Tobacco: Smoke that provides "energy"
The spread of tobacco throughout the world is a result of colonialism. From a religious usage among native Americans, tobacco has become a global habit of enormous dimensions.
Tobacco was brought to Southeast Asia from the Americas by the Spanish, Dutch and English as they colonised the region. The habit of smoking spread extremely rapidly to all cultures by the 19th century.
Tobacco is relatively easy to grow and requires few inputs. Among the hills of the Golden Triangle, tobacco is grown together with other crops and is consumed locally. Farmers sun-dry the leaves and shred them manually. Small amounts are sold in local markets, providing cash for farmers to buy necessities.
Among the rural population most smoke home-grown tobacco either rolled in maize leaves or in pipes. Decorated silver pipes are status objects of considerable worth and artistic value, and they can be inherited or exchanged for cash in times of need. Wooden pipes are sometimes buried with the deceased since it is envisaged that souls will smoke in their next existence.
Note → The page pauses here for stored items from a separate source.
DFT (PBEsol) run on 2H-Si0.5Ge0.5, +2.4% biaxial strain parallel to (0001) finished: wavenumber of the lowest-lying optical phonon at the Brillouin zone centre (negative if imaginary) = 66.67 cm^-1
SevenNet-0 (machine-learned potential) run on ReTe2 (rhenium ditelluride) (Pa-3) (remark: doubtful: it includes the strain energy of another functional's geometry) finished: formation energy from the elements = 0.13 eV per atom
DFT (PBE) run on Ir3Cu4Al5 (Cmm2) finished: atomic volume = 14.0 Å³ per atom
rSCAN run on ZrPtGe2 (Pmn21), +3.6% biaxial strain in the (010) plane finished: DOS near EF (about ±0.2 eV) = 0.382 states/eV per atom
DFT (PBE) run on Mg2ZnO3 (P-3m1), +1.6% axial strain in the [1-100] direction finished: atomic volume = 9.9 Å³ per atom
DFT (PBEsol) run on Nb4Ni3P8 (P-4m2) finished: calculated bandgap energy = 0.00 eV
DFT (PBEsol) run on InGa3As4 (Amm2) finished: atomic volume = 24.1 Å³ per atom
DFT (PBE) run on ScInN2 (R-3m), +1.2% uniaxial strain along [1-100] finished: wavenumber of the lowest-lying optical phonon at the Brillouin zone centre (negative if imaginary) = 118.6 cm^-1, relative permittivity εr (electronic contribution, averaged over directions) = 9.302
DFT (PBEsol) run on RuCo (R-3m) (remark: not the ground state) finished: DOS near EF (about ±0.2 eV) = 1.348 states/eV per atom, mean Fermi speed = 4.145 10⁵ m/s, spin polarization around the Fermi energy = -9.34 %, largest local spin magnetic moment μ_spin = 0.962 μB, total-energy difference E − E_Cmmm = -231.3 meV per atom
DFT (PBEsol) run on HgMg3S2Se2 (P3m1), -3% biaxial strain in the (11-20) plane finished: strain energy per atom = 9.266 meV per atom, average in-plane stress (σxx + σyy)/2 (tensile > 0) = -1.822 GPa
DFT (PBE) run on W3Mo2 (Fmmm), -3% biaxial strain in the (001) plane finished: atomic volume = 15.5 Å³ per atom
MACE-MPA-0 (machine-learned potential) run on LiNiO2 (lithium nickel oxide) (C2/m), +3% biaxial strain parallel to (100) finished: atomic volume = 9.2 Å³ per atom
HSEsol run on gamma-Si3N4 (Fd-3m) finished: calculated smallest direct gap = 4.706 eV [measured: band gap = 5.05 eV (γ, spinel)]
CHGNet 0.3.0 (machine-learned potential) run on zincblende zinc sulphide (F-43m) finished: atomic volume = 20.2 Å³ per atom [measured: volume = 20.51 Å³/atom (diffraction)]
DFT (PBE) run on HfPtSi (F-43m) finished: atomic volume = 19.0 Å³ per atom [measured: HfPtSi (Pnma): volume = 15.91 Å³/atom (diffraction)]
DFT (r2SCAN) run on AlV2O4 (Fd-3m), started as Imma (remark: not the ground state) finished: magnetic moment per atom = 0.71 μB/atom
GFN1-xTB (tight binding) run on ordered Sn0.125Si0.875C (R3m), +3.6% [0001]/[1-100] shear strain finished: orientationally averaged effective hole mass (harmonic average) = 1.303 m₀
DFT (PBE) run on BiMn2AsO6 (R3) finished: magnetic moment per atom = 0.80 μB/atom
GFN1-xTB (tight binding) run on ordered Si0.5Sn0.5 (C2/c) finished: wavenumber of the lowest-lying optical phonon at the Brillouin zone centre (negative if imaginary) = 19.07 cm^-1
SevenNet-0 (machine-learned potential) run on SrCo2ZrO6 (P4/mmm) finished: isotropic shear modulus μ (Hill approximation) = 61.90 GPa, VRH Young's modulus = 163.0 GPa, elastic tensor component C11 = 241.3 GPa, elastic tensor component C12 = 73.41 GPa, elastic tensor component C13 = 113.6 GPa, elastic tensor component C33 = 261.4 GPa
DFT (PBEsol) run on Na3PaF8 (sodium octafluoroprotactinate(V)) (I4/mmm) finished: total (electronic + ionic) dielectric constant = 6.8
DFT (PBE) run on Ge2Sn5C (Pm) finished: formation energy from the elements = 0.39 eV per atom
PET-MAD-S 1.6+D3(BJ) (machine-learned potential) run on InGa3Al2P6 (R3) finished: incompressibility = 80 GPa
RPBE run on PbSi5N8 (Pm) finished: CBM effective mass = 0.59 m₀
MACE-MPA-0+D3(BJ) (machine-learned potential) run on KAuO5 (Ibam) (remark: doubtful: it relaxed to a cell whose proportions differ from the given one's by over 8%) finished: wavenumber of the lowest-lying optical phonon at the Brillouin zone centre (negative if imaginary) = -519.7 cm^-1
DFT (PBEsol) run on half-Heusler NbCoSb, +0.8% biaxial strain parallel to (001) finished: atomic volume = 17.3 Å³ per atom
HSE06@PBE run on LiZn2InTe4 (I-42m), at 0.5 GPa finished: calculated bandgap energy = 1.97 eV
DFT (PBEsol) run on WRuO4 (Pmmm) (remark: doubtful: it includes the strain energy of another functional's geometry) finished: formation energy from the elements = -1.54 eV per atom
r2SCAN+rVV10 run on CrMoC (I-4m2) finished: calculated bandgap energy = 0.00 eV
DFT (r2SCAN) run on MgCdHg2Te4 (Pmm2), -0.75% axial strain in the [001] direction finished: longest Hg bond length in the first coordination shell = 2.853 angstrom, avg. transverse strain εT = 0.298 %
DFT (PBE) run on HfWO4 (Cmmm), -1% axial strain in the [001] direction finished: DOS near EF (about ±0.2 eV) = 0.723 states/eV per atom, strain energy per atom = 0.600 meV per atom, uniaxial stress (+ tensile, − compressive) = -1.874 GPa
TASK run on ordered Al0.5Ga0.5N (P3m1) finished: orientationally averaged effective hole mass (harmonic average) = 0.766 m₀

Simulation summary

| Crystal | Symmetry | Case | Method | Result | expt. |
|---|---|---|---|---|---|
| Mg4SSeTe2 | P3m1 | - | r2SCAN meta-GGA | density 3.342 g/cm³; mean distance to the nearest neighbour 2.597 Å; lattice constant a 4.346 Å; lattice constant c 14.08 Å; mean distance from the Mg site to its 4 nearest neighbours 2.660 Å | - |
| 2H-SiC | P63mc | started as wurtzite | GGA-PBEsol | density 3.226 g/cm³; mean distance to the nearest neighbour 1.882 Å; lattice constant a 3.074 Å; lattice constant c 5.045 Å; shortest distance from Si to another atom 1.882 Å | density 3.2 g/cm³ (2H wurtzite, single crystal, X-ray density, X-ray diffraction), a = 3.08 Å (2H, approximate value) |
| B₂Fe₃Pd | Fmm2 | - | GGA-PBEsol | density 8.585 g/cm³; mean distance to the nearest neighbour 2.180 Å; lattice constant a 4.334 Å; lattice constant b 7.249 Å; lattice constant c 7.278 Å; mean distance from the Pd site to its 15 nearest neighbours 2.540 Å | - |
| CSn | P3m1 | - | GGA-PBE | density 6.417 g/cm³; mean distance to the nearest neighbour 1.992 Å; lattice constant a 3.586 Å; lattice constant c 9.115 Å; mean distance from the Sn site to its first shell of neighbours 2.225 Å | - |
| In₃N₄Sc | Cm | - | r2SCAN meta-GGA | density 6.024 g/cm³; mean distance to the nearest neighbour 2.135 Å; lattice constant a 23.41 Å; lattice constant b 3.548 Å; lattice constant c 6.127 Å; β of the conventional cell 105.1 ° | - |
| Cd2Re2O7 | Fd-3m | - | GGA-PBEsol | density 8.774 g/cm³; mean distance to the nearest neighbour 2.006 Å; lattice constant a 10.24 Å; mean distance from the Re site to its 6 nearest neighbours 1.927 Å | density 8.82 g/cm³ (pyrochlore, single crystal, pycnometry), a = 10.219 Å (cubic pyrochlore, X-ray diffraction) |
| Ca3PH3 | Pm-3m | - | GGA-PBEsol | density 1.665 g/cm³; mean distance to the nearest neighbour 2.679 Å; lattice constant a 5.358 Å; mean distance from the H site to its 4 nearest neighbours 2.679 Å | - |
| A15 GaV₃ | Pm-3n | ferromagnetic (111) sheets with alternating magnetization | GGA-PBE | density 6.694 g/cm³; mean distance to the nearest neighbour 2.469 Å | GaV3 (Pm-3n): density 6.64 g/cm³ (x-ray lattice parameters) |
| H₆HgPb₂ | I4/mmm | - | GGA-PBEsol | density 9.542 g/cm³; mean distance to the nearest neighbour 2.095 Å; lattice constant a 4.208 Å; lattice constant c 12.21 Å; mean distance from the H site to its first shell of neighbours 2.332 Å | - |
| Cu₄NbTi | F-43m | (001)-plane biaxial strain: +2% | DFT-LDA | density 8.390 g/cm³; mean distance to the nearest neighbour 2.508 Å; shortest distance from Ti to its first shell of neighbours 2.755 Å; longest distance from Ti to its first shell of neighbours 2.940 Å; strain normal to the (001) plane -2.198 % | - |
| Cd8STe7 | Pmmm | - | GGA-PBEsol | density 7.214 g/cm³; mean distance to the nearest neighbour 2.900 Å; lattice constant a 4.155 Å; lattice constant b 8.501 Å; lattice constant c 11.89 Å; mean distance from the Cd site to its 6 nearest neighbours 2.974 Å | - |
| Mo₂Ru | P-3m1 | - | GGA-PBEsol | density 10.98 g/cm³; mean distance to the nearest neighbour 2.638 Å; lattice constant a 4.344 Å; lattice constant c 2.712 Å; mean distance from the Ru site to its 8 nearest neighbours 2.702 Å | - |
| MoO₆S | P4/n | - | GGA-PBEsol | density 3.772 g/cm³; mean distance to the nearest neighbour 1.587 Å; lattice constant a 4.774 Å; lattice constant c 8.654 Å; mean distance from the S site to its 5 nearest neighbours 1.579 Å | - |
| MoNTi | C2 | - | GGA-PBE | density 7.176 g/cm³; mean distance to the nearest neighbour 2.047 Å; lattice constant a 5.979 Å; lattice constant b 8.151 Å; lattice constant c 5.997 Å; β of the conventional cell 90.82 ° | - |
| Au₂LiNaSe₂ | P4mm | - | GGA-PBEsol | density 8.173 g/cm³; mean distance to the nearest neighbour 2.813 Å; lattice constant a 4.065 Å; lattice constant c 7.153 Å; mean distance from the Au site to its 12 nearest neighbours 2.909 Å | - |
| N₂TiW | P4/mmm | - | GGA-PBEsol | density 11.20 g/cm³; mean distance to the nearest neighbour 2.125 Å; lattice constant a 3.010 Å; lattice constant c 4.250 Å; mean distance from the W site to its 6 nearest neighbours 2.127 Å | - |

When a sheet of CaPS3 (R-3) (2 layers) is calculated with r2SCAN+D3(BJ), the conduction-band effective mass is 0.63 m_0.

Among many ethnic groups, tobacco smoke is believed to have special curative properties. Similar to betel, it can transfer magical powers and restore the proper balance in the body. Many people claim that smoking "gives them energy". In addition, tobacco is now given as offerings to ancestral spirits.
Smoking first became popular among the upper classes that imitated European men. It was considered an exclusive male activity and women were not allowed access to foreign ways. Even today few lowland women smoke in public but smoking is a common pastime for hill-tribe women. Young women are challenging convention and smoking is one way of rebelling against traditional gender roles.
Nicotine is the addictive element in tobacco and tobacco smoke. It is rapidly absorbed into the bloodstream and the brain upon inhaling or more slowly if chewed or sniffed. Nicotine in small doses is a mild stimulant but in large doses is poisonous, even deadly.
In the last thirty years cigarette smoking has become more and more popular, replacing home-grown tobacco. Multinational companies have set up subsidiaries and marketed their products under local brand names. Aggressive advertising campaigns aim to increase the number of smokers in developing countries where laws are absent, enforcement is weak and the population ignorant of the health risks.
Despite the health problems caused by smoking, it is a legalised intoxicant in all countries. Moreover, smoking facilitates social interaction and is economically important. Tobacco provides income for farmers, businesses and government in the form of taxes. Smoking tobacco is presently on the rise in the Golden Triangle.